In this talk, I will introduce you to a framework that is especially accessible to developers, the OWASP DevSecOps Maturity Model, and help you get started with a systematic approach to improving the security of your projects.
One of the leading security principles today is that you should embrace security practices throughout your entire Software Development Lifecycle (SDLC), from design to deployment and maintenance. This means that you, as a developer, have a crucial part to play in keeping your projects secure.
In my talk, I will show you how to do that by introducing you to the OWASP DevSecOps Maturity Model (DSOMM). This model, which is very accessible to anyone familiar with DevOps, allows you to evaluate and improve your security practices. As the model describes the entire Software Development Lifecycle, it also serves as a nice reference framework for industry-standard security practices.
I will start by giving you a high-level overview of the model and the principles behind it. I will also compare the DevSecOps Maturity Model with its older sibling, the OWASP Software Assurance Maturity Model (SAMM). Since it’s important, I will end the first part by going into the difference between having a good security culture and checkbox compliance.

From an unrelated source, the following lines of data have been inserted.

Compound	Space group	Method	Remark	Result
Y2Pd5Si2	P4/mmm	SevenNet-l3i5 (machine-learned potential)	-	G_Hill 38.60 GPa; E_Hill 105.3 GPa; C11 170.0 GPa; C12 97.87 GPa; C13 112.7 GPa; C33 177.1 GPa
La2Rh4FeBi3	P-4m2	HSE03	not the ground state	density of electronic states g(E) within roughly 0.2 eV on either side of the Fermi level 0.403 states/eV per atom; spin polarization near E_F -26.48 %; largest on-site spin moment 3.499 Bohr magnetons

When CdI2-type silicon disulfide in P-3m1, #164 is calculated with rVV10, the a is 3.326 Å and the c-axis lattice parameter is 5.841 Å.

We ran r2SCAN meta-GGA on an Au_Zn center (site 3 of 3) in Zn4CuPd3Sr2 in P-4m2, #115 (12.5% Au doping) and found that its a is 4.378 Å, its c-axis lattice parameter is 10.31 Å, its avg. dopant–NN distance (5 neighbors) is 2.700 Å and its relative change in volume per atom is 1.604 %.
Calculated properties

Sr2RhO2S2 (space group Imm2)
functional: MACE-MPA-0 (machine-learned potential)
remark: doubtful: it relaxed to a cell whose proportions differ from the given one's by over 8%
energy of formation: -1.5 eV/atom

GaTe, freestanding sheet
functional: PET-OMat-S (machine-learned potential)
energy of formation: -0.4 eV/atom

SnPtSe4 (space group P2/m, monoclinic)
functional: PBE+D3(BJ)
energy of formation: -0.4 eV/atom

GeBi2Se2Te2 (space group Imm2, orthorhombic)
functional: PET-OMat-S (machine-learned potential)
energy of formation: -0.1 eV/atom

Simulation summary

formula & symmetry & system & experiment & functional & remark & result \\
\hline
K2Fe2V4O13 & C2/m & - & - & PBE+U & - & total magnetic moment per atom 0.00 μ_B/atom \\
cubic CdRbF₃ & - & - & - & PBE & doubtful & hole conductivity effective mass (directional harmonic mean) 0.990 m0 \\
ZrN & P63/mmc & +1.5% biaxial strain in the (0001) plane & unstrained ZrN (cubic, Fm-3m): density = 7.09 g/cm³ (298 K) & PBEsol & - & length of lattice vector a 3.213 Å; unit cell dimension c 5.406 Å; crystal density 7.234 g cm⁻³; average nearest-neighbor distance 2.295 Å; minimum first-shell coordination distance d_min of Zr 2.295 Å; distance from Zr to its farthest first-shell neighbor 2.295 Å \\
ZnPb3O4 & P4mm & +1% uniaxial strain along [100], other dimensions held & - & revPBE+D3(BJ) & - & average electron effective mass 0.38 m0 \\
Y4Se3 & R-3m & - & - & PBE & - & average DOS within approximately ±0.2 eV of the Fermi level 0.554 states/eV per atom \\
LiO₄Br & - & sheet & - & revPBE & - & E_vac − E_CBM 4.20 eV \\
HfTiSiGe & Pm & - & - & PBEsol & - & average distance from the Hf site to its 7 nearest neighbors 2.720 Å \\
Mo₃W₂HfN₆ & P-3m1, trigonal & - & - & PET-OMAD-S (machine-learned potential) & - & C44 258.5 GPa; Poisson's ratio (Voigt–Reuss–Hill average) 0.253; isotropic aggregate VP 6.913 km s⁻¹; shear sound speed (polycrystalline) 3.977 km s⁻¹; ΘD (elastic) 607.7 K \\
Na₄RbK₃Se₄ & P-43m, cubic & same cell size and shape as K₃RbNa₄Te₄ & - & PBEsol & - & average nearest-neighbor distance 3.343 Å; average distance from the Se site to its 8 nearest neighbors 3.360 Å \\
beta-tridymite SiO₂ & - & under biaxial strain of -0.8% in the (10-10) plane & unstrained SiO2 (P63/mmc): volume = 15.23 Å³/atom (diffraction) & non-SCC DFTB (tight binding) & - & V/N 16.1 A^3/atom \\
W₄TaHf & F-43m, cubic & same cell size and shape as HfZrW₄ & - & PBE & - & average nearest-neighbor distance 2.855 Å; average distance from the Ta site to its 16 nearest neighbors 3.201 Å \\
γ-TaNO & - & under biaxial strain of +1.6% in the (001) plane & unstrained TaNO (C2/m): volume = 13.51 Å³/atom (diffraction) & PET-OMAD-S (machine-learned potential) & - & V/N 13.7 A^3/atom \\
MnCoFe₂ & P4/mmm, tetragonal & - & - & PET-OMat-S (machine-learned potential) & - & C44 118.0 GPa \\
hexagonal ZnS & - & initial structure: wurtzite & volume = 19.81 Å³/atom (diffraction) & PBE+D3 & - & V/N 19.9 A^3/atom \\
SnGe2S3 & P4/mmm & on the lattice of SnGe2Se3 & - & r2SCAN+rVV10 & - & computed bandgap energy 0.00 eV \\
AlB2-type CrB₂ & - & 16 GPa & CrB2 (P6/mmm) at ambient pressure: density = 5.2 g/cm³ (ceramic, bulk density); CrB2 (hexagonal, P6/mmm) at ambient pressure: a = 2.969 Å & PBE & - & length of lattice vector a 2.915 Å; unit cell dimension c 2.940 Å; crystal density 5.648 g cm⁻³; average nearest-neighbor distance 1.867 Å; minimum first-shell coordination distance d_min of Cr 2.235 Å; distance from Cr to its farthest first-shell neighbor 2.235 Å \\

Calculated properties

We ran SevenNet-l3i5 (machine-learned potential) on ordered Sn<sub>0.75</sub>Si<sub>0.25</sub> (#156) and found that its volume is 32 Å³ per atom.

When Ge<sub>2</sub>BiSbS<sub>5</sub> (#8) is calculated with PET-OMat-S (machine-learned potential), the formation energy is -0.2 eV per atom.

We ran PBE+D3 on MgZnPI (P3m1) (at 8 GPa) and found that its volume is 23 Å³ per atom.

When PbZnSSe (P4/mmm) (at 4 GPa) is calculated with DFT (PBE), the density of states within about 0.2 eV of the Fermi level is 0.212 states/eV per atom and the mean Fermi velocity is 7.403 10⁵ m/s.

Next, I will take you through the dimensions of the DevSecOps Maturity Model, with a focus on those dimensions that are especially relevant to developers. I will illustrate each dimension with concrete examples of security practices that you can implement yourself today.
Finally, I will talk about the best way to start implementing these practices. This is crucial: For instance, if you suddenly introduce all the tools you can find, chances are that the only thing you’ll learn from the plethora of alerts you’ll get is how to ignore these tools. Since some of us also have to deal with corporate policies and a limited sphere of influence within an organization, I will end with some pointers on how to advocate good security practices from the bottom up.
And, if this all feels a bit overwhelming, remember the big friendly letters in the title: Don’t Panic!